RE: interleaving... [was Re: Modems suck!]

From: Steve <steve_at_focb.iconz.co.nz>
Date: Tue, 3 Jul 2001 00:05:37 +1200 (NZST)
Message-ID: <Pine.LNX.4.30.0107030001500.10231-100000@gateway.focb.iconz.co.nz>

On Thu, 28 Jun 2001, Warwick wrote:

> >This is also how CD's work, ever wondered why they can be scratched lots
> >and still play quite happily ?
> >(off topic but still interesting :) )
>
> I am not so sure. I thought on a cd the interleaving was so that after the
> buffer has emptied, the next sector under the read head is next one
> required.
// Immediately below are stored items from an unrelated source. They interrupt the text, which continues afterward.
Simulation summary

| crystal | space group | case | functional | remark | conduction band minimum below the vacuum level [eV] | lab value |
|---|---|---|---|---|---|---|
| (100)-oriented Sr2CN2Cl2 surface | C2/m, monoclinic | film 4.8 angstroms in thickness | DFT (PBEsol) | - | 1.66 | - |
| ordered MoS0.5Se1.5 | Pmn2_1, orthorhombic | 2D form, 1L | rev-vdW-DF2 | doubtful | 4.29 | - |
| (010)-oriented ordered Sc0.5Al0.5N surface | Pmmn, orthorhombic | film 4.4 angstroms in thickness | r2SCAN meta-GGA | - | 2.03 | - |
| (010)-oriented monoclinic hafnium dioxide surface | P2_1/c, monoclinic | film 5.2 angstroms in thickness | DFT (PBE) | - | 1.99 | HfO2 (phase not stated): electron affinity 2.5 eV |
| Sn2AsBr | Pmn2_1, orthorhombic | 2D form, 2L | DFT-LDA | - | 4.75 | - |
| (11-20)-oriented InGaAsSb surface | R3m, rhombohedral | film 8.5 angstroms in thickness | DFT-LDA | - | 4.17 | - |
| Sb2Se2Te | - | 2D form | DFT (PBE) | - | 4.76 | - |
| AsSbI6 | R3, rhombohedral | 2D form, 2L | HSE06@PBE | - | 3.73 | - |
| Sb2S2BrI | - | 2D form | DFT (PBEsol) | - | 3.90 | - |
| ZnGa2P2I2 | - | 2D form | HSEsol | doubtful | 3.50 | - |
| (11-20)-oriented Cd2MgS3 surface | P3m1, trigonal | film 6.1 angstroms in thickness | DFT (PBEsol) | - | 3.85 | - |
| (11-20)-oriented Ga3PAs2 surface | P3m1, trigonal | film 3.9 angstroms in thickness | r2SCAN+D3(BJ) | - | 3.63 | - |
| ilmenite-type ZnGeO3 | R-3 | (11-20) surface, 7.6 Å film | DFT (PBE) | - | 5.50 | - |
| rhombohedral Al4C3 | R-3m | (11-20) surface, 6.7 Å film | HSE06+D3(BJ) | - | 3.02 | - |
| ordered HfS1.5Se0.5 | - | neutral hafnium vacancy (next to 5 S and 1 Se) in a sheet, 36-atom host supercell | r2SCAN meta-GGA | doubtful | 4.94 | - |
| (11-20)-oriented ordered Cd0.5Hg0.5Se surface | P3m1, trigonal | film 8.7 angstroms in thickness | DFT (PBEsol) | - | 4.53 | - |
| GeSb2SeTe3 | - | sheet, under +1% of biaxial strain in its plane | DFT (PBE) | doubtful | 3.84 | - |
| (100)-oriented ordered Sn0.5Si0.5O2 surface | I-4, tetragonal | film 7.9 angstroms in thickness | DFT (PBE) | - | 5.36 | - |
| silver copper sulfide (AgCuS) | Cmcm, orthorhombic | (100) face, film 3.9 angstroms in thickness | vdW-DF-C09 | - | 2.80 | - |
| (010)-oriented KAgO2 surface | P2_1/c, monoclinic | film 5.6 angstroms in thickness | HSE06@PBE | doubtful: the step to a band edge, which was taken from another method's bands, may not hold here | 4.21 | - |
| ordered AlTe0.5Se0.5 | R3m, rhombohedral | 2D form, 3L | PBE+D3(BJ) | doubtful | 3.77 | - |
| orthorhombic antimony(III) selenide | Pnma, orthorhombic | 2D form, 1L | PBEsol+D3 | - | 4.28 | Sb2Se3 (Pnma): electron affinity 4.15 eV |
| (101)-oriented tetragonal cuprous mercuric iodide surface | - | film 11.1 angstroms in thickness | DFT (PBE) | - | 4.30 | - |
| (001)-oriented ε-iron monosilicide surface | - | film 4.5 angstroms in thickness | DFT (PBE) | doubtful | 4.59 | - |
| (100)-oriented In3AsSb2 surface | I-4m2, tetragonal | film 4.6 angstroms in thickness | HSE03 | - | 3.80 | - |
| 4H-tin(IV) selenide | - | 2D form, 1L | DFT (PBE) | - | 5.18 | SnSe2 (P-3m1): electron affinity 5.18 eV (n-type) |
| (0001)-oriented corundum-type indium sesquioxide surface | R-3c, rhombohedral | film 12.3 angstroms in thickness | rev-vdW-DF2 | - | 5.35 | In2O3 (Ia-3): electron affinity 4.5 eV |
| (001)-oriented rock-salt cesium iodide surface | - | film 7.6 angstroms in thickness | HSE06@PBE | - | 1.24 | CsI (Pm-3m): electron affinity 0.1 eV |
| (100)-oriented PbFCl-type lanthanum oxychloride surface | - | film 10.2 angstroms in thickness | DFT (PBEsol) | - | 1.52 | - |
| Cu4TiS4 | I-42m | (001) surface, 5.2 Å film | WC | - | 4.33 | - |
| silicon dioxide (SiO2) | - | thin (0001)-oriented layer, ca. 7 Å thick, outermost oxygen exchanged for sulfur | DFT (PBE) | - | 4.31 | - |
| (100)-oriented MgScSe2I surface | I-4m2, tetragonal | film 4.3 angstroms in thickness | rev-vdW-DF2 | - | 3.62 | - |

If you do not interleave and have the data in consecutive sectors,
> as the buffer empties the next sector has just passed so you have to wait
> for the disk to do one whole revolution for it to come around again.
> Therefore the purpose of interleaving a cd is not for noise protection but
> for speed.
> By the nature of cd's, if you scratch them you are not going to scratch
> along sectors anyway - but across them. So the errors caused by scratches
> would be by nature "single bit(ish)" rather than continuous burst, wouldn't
> they?
> I wonder if Audio cd's have any CRC/parity involved at all. They seem very
> fragile. By comparison data cd's seem considerable more robust. From my
> personal experience anyway.
>
> cheers
> Warwick

sorry to ressurect an old topic, some may still find it interesting, the
following link..

http://www.ee.washington.edu/conselec/CE/kuhn/cdaudio2/95x7.htm

explains it quite well, and even the less technical should be able to
follow his basic example of simple error correction by scrambling :)

--
Steve.
(who couldnt make sense of his own tech notes and so found them on the
net :) )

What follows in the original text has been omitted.